Rusti the orangutan's fruitless quest for decent housing illustrates how the best of intentions can be undone by petty power-tripping and small-minded politics.

Rusti has been cramped for more than six years in an obsolete gorilla cage at the Honolulu Zoo, stuck there while everybody with the slightest bit of power over hisÊfuture presses their own interests ahead of his.

It points up the fundamental dysfunction of our local government: If we can't work together to find a suitable home for one ape, how can we ever hope to solve the bigger and more complex dilemmas that confront our community?

Rusti has been a "temporary" guest of the Honolulu Zoo since 1997 as the Orangutan Foundation International, which rescued him from a roadside zoo on the Mainland, looks for a permanent home.

Proposals to build him new quarters at Pana'ewa on the Big Island and Kualoa Ranch on O'ahu fell through in disputes over funding and legalities involving state and county planning agencies, the Board of Agriculture, warring zoo employees, animal rights activists and environmentalists.

A fallback plan to send Rusti to an orangutan preserve in Florida, where he would live with his own kind and have room to roam, was discarded because of claims that travel under sedation would be too traumatic for him.

All the while, the Orangutan Foundation raised money off Rusti while failing to fulfill its obligation to get him into a proper environment.

It finally appeared settled a couple of months ago when Mayor Jeremy Harris announced an agreement with the Orangutan Foundation to build Rusti a spacious new enclosure around a banyan tree at the Honolulu Zoo.

The Orangutan Foundation, as Rusti's owner, would pay for the $200,000 exhibit and his food. The city would maintain the enclosure and provide healthcare.

It seemed a good deal all around; the Orangutan Foundation would finally get Rusti properly settled, and the zoo would get to keep one of its most popular attractions.

But then the City Council got in the act by voicing legal worries —among them that the city might be held liable if Rusti ever escaped the zoo and terrorized the populace.

Council members had a right to their concerns, but instead of calling everybody together to resolve relatively minor issues, they turned it into a protracted political squabble in their determination to fight childishly with the mayor at any opportunity.

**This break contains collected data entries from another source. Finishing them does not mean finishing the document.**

{"compound": "ordered CaHf0.5Zr0.5Sb0.5P1.5", "space_group": "Pm, No. 6", "system": "+1% biaxial strain in the (001) plane", "method": "HSE06 hybrid DFT", "average DOS within approximately ±0.2 eV of the Fermi level [states/eV per atom]": 0.100, "energy relative to the unstrained structure [meV per atom]": 2.024, "avg. in-plane stress (+ = tension) [GPa]": 1.391}
{"compound": "sodium ozonide", "space_group": "P2_1, No. 4", "method": "DFT-LDA", "average DOS within approximately ±0.2 eV of the Fermi level [states/eV per atom]": 1.134}
{"compound": "HfPbSe3Te", "space_group": "P3m1, No. 156", "system": "+0.8% biaxial strain in the (0001) plane", "method": "HSE06+D3(BJ)", "average DOS within approximately ±0.2 eV of the Fermi level [states/eV per atom]": 0.100, "energy relative to the unstrained structure [meV per atom]": 1.245, "avg. in-plane stress (+ = tension) [GPa]": 0.893}
{"compound": "NiCu2 intermetallic", "space_group": "P-3m1, No. 164", "method": "vdW-DF2", "average DOS within approximately ±0.2 eV of the Fermi level [states/eV per atom]": 0.648, "average band velocity magnitude at EF [10⁵ m/s]": 4.526}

First-principles data

1. CoSnO$_4$ (space group P$\bar{1}$): r²SCAN+U+rVV10 maximum local magnetic moment 0.89 μB, saturation magnetic polarisation J$_s$ 0.00 T, energy gain of the FM state over the most stable alternative spin configuration -4 meV per magnetic atom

## Ca2Bi2Se5 (P-3m1, trigonal)
r2SCAN results
calculated minimum direct band gap: 1.39 eV
calculated Eg (with SOC): 0.74 eV

## Sr2YSbO6 (P21/c)
HSE06 results
calculated minimum direct band gap: 5.93 eV
calculated Eg (with SOC): 5.87 eV

## Li4Fe3Ti3Nb2O16 (P1, triclinic)
HSE06 results
calculated minimum direct band gap: 1.68 eV

## TaNbO2N2 (P21, monoclinic)
HSE06 results
calculated minimum direct band gap: 3.06 eV
calculated Eg (with SOC): 2.87 eV

## Pb2GeTeSe2 (P3m1)
HSE06 results
calculated minimum direct band gap: 0.89 eV
calculated Eg (with SOC): 0.49 eV

## cubic BAs
HSE06 results
calculated minimum direct band gap: 4.11 eV
calculated Eg (with SOC): 1.75 eV
experimental value: smallest direct gap 4.12 eV (298 K, ellipsometry), band gap 1.82 eV (zincblende)

## Mg2CdZnS4 (I-42m)
r2SCANh results
calculated minimum direct band gap: 3.53 eV
calculated Eg (with SOC): 3.51 eV
ρ: 3.28 g/cc
E_hull (compound itself excluded from the hull): 22 meV atom⁻¹

## Zn2AlO2N (Cmc21, orthorhombic)
HSE06 results
calculated minimum direct band gap: 3.34 eV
DFT results

r2SCAN gives interstitial F in zinc-blende boron monophosphide (charge +1) (remark: its structure depends on the supercell's size) a distance from F to B (the nearest B) of 1.50 Å, a distance from F to P (the nearest P) of 1.65 Å, a distance from F to P (the 2nd nearest P) of 2.39 Å, a distance from F to B (the 2nd nearest B) of 2.46 Å and a distance from F to B (the 3rd nearest B) of 2.61 Å.

PBEsol gives substitutional F on the As site in cubic boron monoarsenide (charge -1, 1 unpaired electron, F relaxed off the site) a distance from F to B (the nearest B among the neighbors of F and of its starting site) of 1.40 Å, a stretching force constant between F and B (the nearest B among the neighbors of F and of its starting site) of 20.9 eV/Å², a distance from F to B (the 2nd to 3rd nearest B among the neighbors of F and of its starting site) of 2.58 Å, a stretching force constant between F and B (the 2nd to 3rd nearest B among the neighbors of F and of its starting site) of 0.4 eV/Å², a distance from F to B (the 4th nearest B among the neighbors of F and of its starting site) of 2.62 Å and a stretching force constant between F and B (the 4th nearest B among the neighbors of F and of its starting site) of 1.4 eV/Å².

r2SCAN gives interstitial F in c-boron nitride (charge -1) a distance from F to B (the 4 nearest B) of 1.59 Å, a stretching force constant between F and B (the 4 nearest B) of -1.3 eV/Å², a distance from F to N (the 6 nearest N) of 1.97 Å and a stretching force constant between F and N (the 6 nearest N) of 20.5 eV/Å².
First-principles data

Formula  Space group  Case  Method  Result  experiment
monoclinic NaN3  -  -  PET-OMAD-S (machine-learned potential)  volume 14.6 Å³/atom  -
VIrCo  P63/mmc  +0.75% biaxial strain parallel to (0001)  GGA-PBEsol  lowest optical phonon at the zone centre (negative if imaginary) 112.2 cm⁻¹  -
Al5P4Sb  I-4  -  GGA-PBEsol  calculated band gap 1.27 eV  -
NbAl  Cmmm  -  r²SCAN  lattice constant a 3.736 Å; lattice constant b 4.223 Å; lattice constant c 4.220 Å; density 5.980 g/cm³; mean distance to the nearest neighbour 2.818 Å  -
TaTiW4Mo2  P-4m2  -  r²SCAN  formation energy -0.10 eV/atom  -
CaPbSO6  P312  -  vdW-DF2  volume 13.4 Å³/atom  -
Cd2Cl3Br  Pmm2  -  rVV10  lowest optical phonon at the zone centre (negative if imaginary) 39.65 cm⁻¹  -
LaMn2Si2  I4/mmm  -  AM05+SOC  density of states within about 0.2 eV of the Fermi level 0.712 states/eV per atom; largest spin moment on one atom 1.980 μB; largest orbital moment on one atom, in size 0.027 μB  ordered moment = 2.74 μB (for Mn, 4.2 K, neutron powder diffraction)
Sc4CS3  I4/mmm  -  HSE  density of states within about 0.2 eV of the Fermi level 0.276 states/eV per atom  -
C15 TaV2  -  uniaxial [110] strain of -3%  HSE  volume 14.7 Å³/atom  unstrained TaV2 (Fd-3m): volume = 15.29 Å³/atom (diffraction)
LaSc5N6  P-3m1  -  GGA-PBEsol  elastic constant C33 407.4 GPa; elastic constant C44 132.2 GPa; Poisson's ratio (Hill average) 0.216; longitudinal speed of sound in a polycrystal 8.465 km/s; transverse speed of sound in a polycrystal 5.093 km/s; elastic Debye temperature 730.2 K  -
Y2GeO5  Cmc21  -  r²SCAN  lowest optical phonon at the zone centre (negative if imaginary) 85.11 cm⁻¹; mean electronic relative permittivity 3.736; long-wavelength refractive index (mean over directions) 1.933  Y2GeO5 (phase not stated): refractive index = 1.848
First-principles data

When a (10-11)-oriented rhombohedral Al2Nb2Ti3 surface (R-3m) (film thickness 7.6 Å) is calculated with r²SCAN, the surface energy γ is 2.34 J/m².

We ran optB88-vdW on a (100)-oriented tetragonal HfSc2P2 surface (P4/mbm) (film thickness 13.8 Å) (remark: doubtful: it includes the strain energy of another functional's geometry) and found that its surface energy γ is 2.06 J/m².

When the (010) surface plane of orthorhombic bismuth selenide iodide (BiSeI) (Pnma) (film thickness 4.2 Å) is calculated with GGA-PBEsol, the surface energy γ is 0.24 J/m².

We ran PET-OMat-S (machine-learned potential) on a (001)-oriented orthorhombic MoTi2C3 surface (Pnma) (film thickness 4.6 Å) and found that its surface energy γ is 3.19 J/m².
Simulation summary

Cr at the (10-12)[1-210] symmetric tilt grain boundary in hcp Ru, most stable site, one solute atom per 0.69 nm² | r²SCAN | distance from the Cr solute to the nearest Ru atom: 2.48 Å | Bader charge on the Cr solute atom: 0.81 e | m_Hirshfeld of the Cr solute: 1.06 μB | Voronoi volume of the Cr solute: 12.5 Å^3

ordered Ta0.25Nb0.75N (space group Cm, #8) | r²SCAN (remark: doubtful: two programs disagree under PBEsol) | enthalpy of formation -1.30 eV/atom
Al4CdP4Se (space group R3m, #160) | HSE | enthalpy of formation -0.71 eV/atom
Ta3B4 (space group Immm, #71) | PET-OMAD-S (machine-learned potential) | enthalpy of formation -0.83 eV/atom
PbGe (space group Imm2, #44) | optB88-vdW (remark: doubtful: it includes the strain energy of another functional's geometry) | enthalpy of formation 0.23 eV/atom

Formula, Symmetry, Functional, Result
RbGdMnTe3, Cmcm, HSE06, calculated electronic band gap 2.19 eV
Nb3SBr7, "P3m1, #156", r²SCAN+rVV10, conduction-band density-of-states effective mass 7.2 m_e; conduction band effective density of states N_c at room temperature 4.9e+20 cm⁻³; energy separation to the next conduction band 0.67 eV; effective hole mass 6.8 m_e; density of states effective mass of holes 11 m_e; N_V (300 K) 9.5e+20 cm⁻³
CePd2Al2, "P4/nmm, #129", r²SCAN, calculated electronic band gap 0.00 eV
TlAuThTe3, "Cmcm, #63", r²SCAN+rVV10, m_e*[100] 0.58 m_e; effective electron mass in the b direction 0.92 m_e; electron effective mass along c 1.8 m_e
Ta3CoN, P-1, r²SCAN, single-crystal elastic constant C45 8.9 GPa; single-crystal elastic constant C46 2.5 GPa; single-crystal elastic constant C56 -1.0 GPa
SrAu4Al2, I4/mmm, r²SCAN, bulk modulus B_0 106 GPa
Sr4Ca5Mg2, "P2/m, #10", r²SCAN, calculated electronic band gap 0.00 eV
FeGeOTe, "P212121, #19", r²SCAN, zz component of the Fe electric-field-gradient tensor in its principal axis system 3.61 ×10²¹ V/m²; EFG asymmetry (Fe) 0.64; zz component of the Ge electric-field-gradient tensor in its principal axis system -9.29 ×10²¹ V/m²; EFG asymmetry (Ge) 0.62; modulus of the germanium nuclear quadrupole coupling e²Qq/h 44.0 MHz; max. NQR freq. (Ge) 7.10 MHz
HgMn5Br12, "C2/m, #12", r²SCAN+U+rVV10, energy above hull (E_hull) 7 meV/atom; calculated density 4.83 g/cm^3; SOC-corrected formation energy -1.128 eV per atom
MgPd5S, "P4/mmm, #123", r²SCAN, single-crystal elastic constant C11 208 GPa; single-crystal elastic constant C12 136 GPa; single-crystal elastic constant C13 108 GPa; single-crystal elastic constant C33 223 GPa; single-crystal elastic constant C44 41.3 GPa; single-crystal elastic constant C66 80.2 GPa
Tl2NdTbS4, "P2/m, #10", r²SCAN+rVV10, average electron effective mass 0.93 m_e
Mg6RuGa2, P-62m, r²SCAN, reflectance dip wavelength 470 nm; R_min at the reflectivity dip 63 %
compound, case, theory, remark, result
"slab model of the tetragonal HfO2 (100) surface (P42/nmc, free-standing, 8 cation layers)", "each surface loses 1 O per 37 Å² cell and gains 2 F per O lost, hkl referred to a 3.6 × 3.6 × 5.2 Å cell", r2SCAN+rVV10, not checked against measurements; it may have no barrier to the lower form; only metastable; the k-mesh can miss a band edge, ionization energy of the surface with the higher vacuum level 8.96 eV; ionization energy of the surface with the lower vacuum level 8.33 eV; E_vac − E_CBM at the surface with the higher vacuum level 4.26 eV; electron affinity of the surface with the lower vacuum level 3.63 eV; computed band gap E_g (counting any surface states) 4.70 eV
polar o-phase (Pca21) ZrO2 (101) film with 8 layers of metal ions and vacuum on both sides, "polar axis along c, under +1.5% biaxial strain, 1 OH⁻ adsorbed on the positive surface and 1 H⁺ on the negative surface per 38 Å² cell", one-shot HSE06 on r2SCAN+rVV10 orbitals and geometries, not checked against measurements; sensitive to the arrangement of H; the k-mesh can miss a band edge, IP of the P+ surface 7.70 eV; IE of the P⁻ face 6.25 eV; EA (positive polar face) 3.02 eV; P− surface electron affinity 1.58 eV; computed band gap E_g (counting any surface states) 4.68 eV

Now the American Zoo and Aquarium Association has chimed in with a threat that Rusti's enclosure as proposed might endanger the zoo's accreditation.

So the structure for Rusti that was supposed to be finished by August has been delayed for at least two months.

On the fringe of the battle, grumpy old fussbudgets complain that as long as we have homeless human beings in our community, we have no business worrying about housing a dispossessed ape.

Following that thinking to its logical conclusion, we should shut down the entire zoo until there are no more homeless people.

Which brings us back to the bigger concern: If in six years we can't figure out what to do with one unassuming primate, how can we ever hope to solve a truly difficult problem such as homelessness?

If we don't feel Rusti is earning his bananas by enchanting zoo visitors, perhaps we should find him a day job to help support himself.